Everything about the shift in our behaviours as consumers — of Converse sneakers, Hollywood movies and Beethoven violin concertos — is about on-demand availability.

We watch Downton Abbey when it suits us, not when PBS decides to air it. We order books and download albums online. We make our dinner plans with friends via text messaging an hour ahead instead of making phone appointments several days before.

So where does next year’s 6-Wednesday-concert-plus-2-Masterwoks-bonus-on-Saturdays fit into this ethos? Well, it doesn’t.

But just because anyone under age 45 can’t conceive of figuring out Wednesday-night plans 15 months from now doesn’t mean that they won’t go to the concert.

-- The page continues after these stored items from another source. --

First-principles data

| Crystal | Symmetry | Method | Remark | Result |
|---|---|---|---|---|
| CrSiF6·4H2O | P21/c | r2SCAN+U+rVV10 | - | stiffness matrix element C46 -0.8 GPa |
| NiCrSbO₆ | P4₂nm | hybrid DFT (HSE06) | - | computed energy band gap 0.96 eV |
| Tl₃Np₂ZrS₆ | C2/m | r2SCAN+rVV10 | - | magnitude of ms(Np) with SOC 3.47 Bohr magnetons; magnitude of ms(Zr) with SOC 0.36 Bohr magnetons; total spin magnetic moment with spin-orbit coupling 8.70 μB per formula unit |
| LaPdAl | Pbcm | DFT (r2SCAN) | - | imaginary part of the dielectric constant due to interband transitions at 0.5 eV 81; imaginary part of the dielectric constant due to interband transitions at 0.75 eV 58; imaginary part of the dielectric constant due to interband transitions at 1 eV 42; imaginary part of the dielectric constant due to interband transitions at 1.25 eV 31; imaginary part of the dielectric constant due to interband transitions at 1.5 eV 24; imaginary part of the dielectric constant due to interband transitions at 2 eV 17 |
| C₁₆H₃₀CrO₄P₂ | P1̄ | r2SCAN+rVV10 | - | bulk-to-shear modulus ratio 1.94; vl 3.68 km s⁻¹; speed of sound (transverse waves) 2.03 km s⁻¹; Debye-averaged speed of sound 2.26 km s⁻¹; characteristic Debye temperature Θ 326 K; minimum phonon thermal conductivity 1.0 W/m-K |
| Ba₆SbSe₄ | Cmcm | r2SCAN+rVV10 | - | Fermi-level density of states 0.12 per eV per atom |
| FeNi3 | R-3m | DFT (r2SCAN) | - | stiffness matrix element C11 364 GPa; stiffness matrix element C12 143 GPa; stiffness matrix element C13 109 GPa; stiffness matrix element C33 403 GPa; stiffness matrix element C44 70.2 GPa; stiffness matrix element C14 36.1 GPa |
| AcCm₃(PO₄)₄ | Cm | DFT (r2SCAN) | - | total magnetization 7 μB per formula unit; magnetization 0.25 T |
| Sc₂NS | P6₃/mmc | DFT (r2SCAN) | - | V/N 14.3 A^3/atom |
| Rh2NiSn | I4/mmm | DFT (r2SCAN) | - | magnitude of ms(Rh) with SOC 0.32 Bohr magnetons; magnitude of ms(Ni) with SOC 0.97 Bohr magnetons; total spin magnetic moment with spin-orbit coupling 1.50 μB per formula unit |
| CsPaOBr₄ | C2/m | r2SCAN+rVV10 | - | n(Cs 5p) per atom summed over filled states 6.0; centroid of the occupied Cs 5p PDOS (E_VBM = 0) -6.59 eV; n(Pa 6d) per atom summed over filled states 1.8; centroid of the occupied Pa 6d PDOS (E_VBM = 0) -2.58 eV; n(Pa 5f) per atom summed over filled states 1.5; centroid of the occupied Pa 5f PDOS (E_VBM = 0) -1.66 eV |
| LaFe₂Ga₈ | Pbam | DFT (r2SCAN) | - | incompressibility 88 GPa |
| SrMn₃Al₉ | C2/m | DFT (r2SCAN) | - | average Bader volume of Sr 17.4 Å3; average Bader volume of Mn 18.1 Å3; average Bader volume of Al 16.0 Å3 |
| RbLi₄NbO₅ | P1̄ | DFT (r2SCAN) | - | E_form -2.41 eV/atom |
| LaSbO | C2/m | DFT (r2SCAN) | - | E_form -2.47 eV/atom |
| MgHg₂Cl₆ | P1̄ | r2SCAN+rVV10 | - | density of states effective mass of holes 3.3 m_e; effective valence band density of states (300 K) 1.5e+20 cm^-3; energy spacing of the two uppermost valence bands 0.01 eV |
| TaBrCl4 | P-1 | r2SCAN+rVV10 | - | average Bader volume of Ta 11.3 Å3; average Bader volume of Br 31.6 Å3; average Bader volume of Cl 29.9 Å3 |
| ZrTi₂NiPd₃As₄ | Pm | DFT (r2SCAN) | - | V/N 16.6 A^3/atom |
| AgCuPdBr₆ | P4₂nm | r2SCAN+rVV10 | - | V/N 25.0 A^3/atom |
| SrAg₂As₂ | I4/mmm | DFT (r2SCAN) | - | Sr 4d PDOS at EF (states/eV/Sr atom) 0.30; Ag 4d PDOS at EF (states/eV/Ag atom) 0.060; As 4s PDOS at EF (states/eV/As atom) 0.062; As 4p PDOS at EF (states/eV/As atom) 0.49 |
| Ba₃Pt₈Zn | R3m | DFT (r2SCAN) | - | Ba 5d PDOS at EF (states/eV/Ba atom) 0.12; Pt 5d PDOS at EF (states/eV/Pt atom) 0.40; Zn 3d PDOS at EF (states/eV/Zn atom) 0.002 |
| V₂CrFe | P4/mmm | DFT (r2SCAN) | - | shear elastic modulus 96.2 GPa; modulus of elasticity 225 GPa; negative ratio of transverse to axial strain 0.17; ρ 6.87 g cm⁻³; bulk modulus 114 GPa; universal anisotropic index 0.16 |
| HfNb₃V₈ | P3m1 | DFT (r2SCAN) | - | stiffness matrix element C11 218 GPa; stiffness matrix element C12 175 GPa; stiffness matrix element C13 159 GPa; stiffness matrix element C33 236 GPa; stiffness matrix element C44 21.0 GPa; stiffness matrix element C14 -0.4 GPa |
| ZrNbSi | Pnma | DFT (r2SCAN) | metallic, and in good metals electrons carry most of the heat | κel at room temperature from the Wiedemann–Franz relation 19 W/m-K; bulk-to-shear modulus ratio 1.72; vl 6.60 km s⁻¹; speed of sound (transverse waves) 3.78 km s⁻¹; Debye-averaged speed of sound 4.20 km s⁻¹; characteristic Debye temperature Θ 476 K; minimum phonon thermal conductivity 1.1 W/m-K |
| K2B10O14(OH)4·H2O | P-1 | DFT (r2SCAN) | - | E_form -2.23 eV/atom |
| TiFe4Rh | F-43m | DFT (r2SCAN) | - | Ti 3d PDOS at EF (states/eV/Ti atom) 1.10; Fe 3d PDOS at EF (states/eV/Fe atom) 0.65; Rh 4d PDOS at EF (states/eV/Rh atom) 0.88 |
| V₃MnGa | C2/m | DFT (r2SCAN) | - | E_form -0.17 eV/atom |
| Sc₂Ag₃In₃ | Pmmm | DFT (r2SCAN) | - | n(In 5p) per atom summed over filled states 2.5; In 5p-band center vs. EF (occupied states) -2.85 eV |
| Y₃Ni₄Zn₇ | C2/m | DFT (r2SCAN) | - | E_form -0.38 eV/atom |
| Pd7SnSi2 | I4/mmm | DFT (r2SCAN) | - | resistivity × MFP, worst axis 14.7 ×10⁻¹⁶ Ω m² |
| Co₄NiPt₄ | I4/mmm | DFT (r2SCAN) | - | V/N 13.0 A^3/atom |
| Ba5(PO4)3Cl | P63/m | DFT (r2SCAN) | - | shortest P–O bond length 1.55 Å; shortest Ba–O bond length 2.60 Å; shortest Ba–Cl bond length 3.24 Å |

It’s just that they’re going to buy their ticket online a few hours beforehand.

And they need a compelling reason to go.

Would I go hear my 47th live performance of Tchaikovsky’s Piano Concerto No. 1 if I weren’t reviewing it? Probably not. Would I pop the 5th cycle of Beethoven piano sonatas in five years into my player if I didn’t need to as a critic? It’s debatable.

It’s not the music that’s at the core of this problem, it’s our behaviour. Those music presenters who learn how to get people excited about what’s coming up tonight or next month will reap. Those who don’t will expire. And that doesn’t even begin to take into account all the new concert ideas and presenters who are still only twinkles in their parents’ eyes.

No one can successfully predict human behaviour. Just think of the hopeless records of the world’s finest economists. Even the highly sophisticated algorithms that allow Amazon to suggest what our next favourite book might be are based on the present and the past: this is how I’m behaving now, and how I behaved last Friday.

So is this how I’ll behave tomorrow?

Probably? Yes. Absolutely? Not on your life.